:: INSTRUCTIONS FOR THE TASK ::
Nothing but a number should be returned: the count of lines in the records that contain "coupling".

:: DATA RECORDS ::
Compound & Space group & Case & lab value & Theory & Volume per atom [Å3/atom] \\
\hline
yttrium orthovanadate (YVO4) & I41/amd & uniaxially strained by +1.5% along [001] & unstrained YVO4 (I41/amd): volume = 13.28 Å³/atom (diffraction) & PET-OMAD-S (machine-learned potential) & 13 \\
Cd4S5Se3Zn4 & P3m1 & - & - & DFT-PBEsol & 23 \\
...
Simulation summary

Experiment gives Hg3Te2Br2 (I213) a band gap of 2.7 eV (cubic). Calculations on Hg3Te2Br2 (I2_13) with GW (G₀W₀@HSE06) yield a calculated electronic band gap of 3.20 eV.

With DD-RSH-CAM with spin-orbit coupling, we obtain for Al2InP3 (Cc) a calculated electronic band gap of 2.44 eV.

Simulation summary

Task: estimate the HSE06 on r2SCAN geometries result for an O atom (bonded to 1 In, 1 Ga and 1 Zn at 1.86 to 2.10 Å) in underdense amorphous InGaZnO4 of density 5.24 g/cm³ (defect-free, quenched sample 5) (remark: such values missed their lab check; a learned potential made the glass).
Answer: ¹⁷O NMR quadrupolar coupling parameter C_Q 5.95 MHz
* * *
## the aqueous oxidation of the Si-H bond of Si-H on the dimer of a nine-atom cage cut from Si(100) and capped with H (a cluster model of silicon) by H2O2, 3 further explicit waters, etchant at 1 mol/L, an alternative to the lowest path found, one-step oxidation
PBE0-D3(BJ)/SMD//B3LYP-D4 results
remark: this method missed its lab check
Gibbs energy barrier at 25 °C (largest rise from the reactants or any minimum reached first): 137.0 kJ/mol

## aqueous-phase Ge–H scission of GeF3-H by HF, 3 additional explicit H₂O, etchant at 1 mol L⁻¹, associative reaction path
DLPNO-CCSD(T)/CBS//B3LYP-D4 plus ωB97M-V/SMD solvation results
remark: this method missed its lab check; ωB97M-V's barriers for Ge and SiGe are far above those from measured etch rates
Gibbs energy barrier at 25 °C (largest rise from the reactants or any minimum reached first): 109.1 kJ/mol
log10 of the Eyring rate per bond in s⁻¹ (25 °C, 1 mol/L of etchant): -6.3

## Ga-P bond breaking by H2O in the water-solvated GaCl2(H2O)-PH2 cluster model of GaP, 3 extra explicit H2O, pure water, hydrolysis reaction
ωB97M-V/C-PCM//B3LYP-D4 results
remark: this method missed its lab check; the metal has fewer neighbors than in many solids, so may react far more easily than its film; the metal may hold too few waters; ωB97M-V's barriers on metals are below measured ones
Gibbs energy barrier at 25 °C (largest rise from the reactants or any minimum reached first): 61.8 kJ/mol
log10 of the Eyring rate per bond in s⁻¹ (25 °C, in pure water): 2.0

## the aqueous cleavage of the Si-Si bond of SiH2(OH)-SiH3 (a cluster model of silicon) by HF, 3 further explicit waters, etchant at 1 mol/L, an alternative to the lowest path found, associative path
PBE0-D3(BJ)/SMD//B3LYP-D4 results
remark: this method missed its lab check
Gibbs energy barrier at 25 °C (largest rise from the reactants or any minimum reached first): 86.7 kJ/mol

:: ANSWER SPACE ::
2